The sportswear giants Nike and Adidas lent swift public support to the protests, even as their own stores were looted. But thus far few fashion labels have spoken up. American designer Telfar Clemens was early to the cause. And a handful of major fashion brands have made statements.

After being criticised for launching a campaign for a new handbag on Thursday amid growing protest, Louis Vuitton made a statement on its Instagram, featuring a video commissioned by men's creative director Virgil Abloh along with the caption: "Make a change. Freedom from racism towards peace together. #BlackLivesMatter." Gucci posted a poem by the black artist Cleo Wade, who co-chairs the brand's Changemakers Council, a group of community leaders backed by $5 million in charitable funding established in the wake of Gucci's blackface sweater scandal: "We need to end racism. Start by healing it in your own family." Michael Kors and a few others also posted images and statements of support. But most major houses have been conspicuously silent.

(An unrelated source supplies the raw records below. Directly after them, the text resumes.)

Computed values

the gas-phase ion-pair formation e⁻ + GeMe(NH2)3 → Ge(NH2)3⁺ + CH3⁻ + e⁻
functional: CCSD(T)//ωB97X-D3(BJ)
remark: not checked against measurements
0 K thermochemical limit for the reaction: 9.36 eV

an isolated pair of neutral H and Ne atoms, lowest electronic state found, relative to the separate atoms
functional: scalar-relativistic PBE0
remark: not checked against measurements
pair potential V(r) at r = 1.2 Å: 1.913 eV
pair potential V(r) at r = 1.3 Å: 1.423 eV
pair potential V(r) at r = 1.4 Å: 1.052 eV
pair potential V(r) at r = 1.5 Å: 0.774 eV
pair potential V(r) at r = 1.6 Å: 0.567 eV
pair potential V(r) at r = 1.8 Å: 0.299 eV

beta-Si3N4 in P63/m, interstitial Ta, charge -2, spin 1/2, about C1 symmetry, nucleus: Ta with 5 N at 2.39 to 2.69 Å and 3 Si at 2.46 to 2.70 Å, part of the defect and with the most spin
functional: DD-PBE0 on HSE06 geometries
remark: transition-metal guests' couplings missed their lab check; a lower, rearranged state exists; the orbital term is left out, and may be large; the isotropic part lacks core polarization
axial component b of the ¹⁸¹Ta hyperfine tensor (A∥ = A_iso + 2b): -15.3 MHz

amorphous phase of In-Ga-Zn-O with 1:2:1 cation stoichiometry, In atom (neighbours O at 2.09, 2.14, 2.17, 2.18, 2.20 and 2.27 Å; nearest metal Zn at 3.03 Å; 4.89 Å from the defect) at an O vacancy (charge +1; the missing O was bonded to 1 In, 1 Ga and 1 Zn; nearest metals In at 1.9 Å, Zn at 2.0 Å, Ga at 2.7 Å, Zn at 3.4 Å and Ga at 3.5 Å)
functional: HSE06 on r2SCAN geometries
remark: a learned potential made the glass; it may ionize in a larger cell; this form is never the stable one in HSE06
spin-up minus spin-down s-electron count in the atomic PAW sphere: 0.003 electrons
p-electron spin moment of the atom within its PAW sphere: 0.001 electrons
nd↑ − nd↓ in the atom's PAW sphere: 0.001 electrons

aqueous conversion of [Hg(NH2OH)(H2O)5]²⁺ (distorted octahedral, singlet, ligand bound by 1 amine N, protonated at O on N) to [Hg(NH2OH)(H2O)4]²⁺ (trigonal bipyramidal, singlet, ligand bound by 1 amine N, protonated at O on N), balanced by liquid water; ligand, in any protonation state: hydroxylamine
functional: ωB97M-V/SMD//B3LYP-D4 with no outer waters
remark: not checked against measurements
standard Gibbs free energy change at 25 °C: 4.3 kJ/mol

Ag_5 on bare Ge(100)-p(2×2) featuring buckled surface dimers, no passivation, lowest total energy among the structures sampled, no cluster-surface reaction
functional: PBEsol
remark: the same calculation in r2SCAN+rVV10 missed its lab check; may include a change of the surface itself; an atom lies within the surface
energy required to detach a single atom from the cluster onto the bare surface as an isolated adatom: 0.59 eV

The fashion industry has long profited from black culture, appropriating its "cool" to sell luxury products. Gucci's "borrowing" from Dapper Dan is but one example. In recent years, the fashion industry has made billions of dollars from streetwear styles linked to black culture, selling logo tees and sneakers well into the hundreds of dollars.

Lately, many fashion brands have jumped on the inclusivity marketing bandwagon, largely to better appeal to a new generation of consumers. But where are these same brands now?

Many are not used to taking a position on socio-political issues. After all, fashion is supposed to be a fantasy, and neutrality was long thought to be the safest stance.

But at one level, fashion brands must care because their customers care. Today's consumers increasingly expect the brands they buy to align with their values and speak up on socio-political topics. Today, almost two-thirds of shoppers make buying decisions based on a brand's position on social or political issues, according to a 2018 global study by Edelman of 8,000 consumers across eight markets.

Nike and Adidas, whose customer base is young and diverse, understand better than most that a brand's position on cultural politics is shaping up as a decisive factor in driving loyalty.

But beyond the business logic, brands have a moral obligation to tackle racism. Companies do not exist solely to benefit shareholders. They have duties to a wider set of stakeholders and society at large.

It starts with speaking up. However, that is not enough. Companies also need to take action.

One of the most important ways to drive change is to create a talent pipeline for people of colour. Fashion remains a largely white industry. Abloh and Balmain's Olivier Rousteing are the only black creative directors at major brands, and there are almost no black CEOs. (Tapestry's Chief Executive Jide Zeitlin is a notable exception.)

Gucci, for one, has established a fellowship program aimed at recruiting underrepresented talent from fashion schools for full-time positions. But fashion must make measurable commitments to hire black people to their senior ranks, and not just in their human resources departments.

Retailers and investors must also commit to backing more black-owned businesses, whether that's by buying black-owned brands to sell in their stores — as Brother Vellies' designer Aurora James posited in a recent Instagram post — or by investing in black-owned brands so that they are able to scale and reach broader audiences.

A first step might look something like the one taken by direct-to-consumer beauty brand Glossier, which recently announced that, in addition to donating $500,000 to organisations fighting racial injustice, it would also make $500,000 in grants to black-owned beauty companies.

It's time for fashion brands to do more than make statements and commit to doing the hard work it's going to take to combat racism. Remember, racism is not just an American problem, it's a human problem.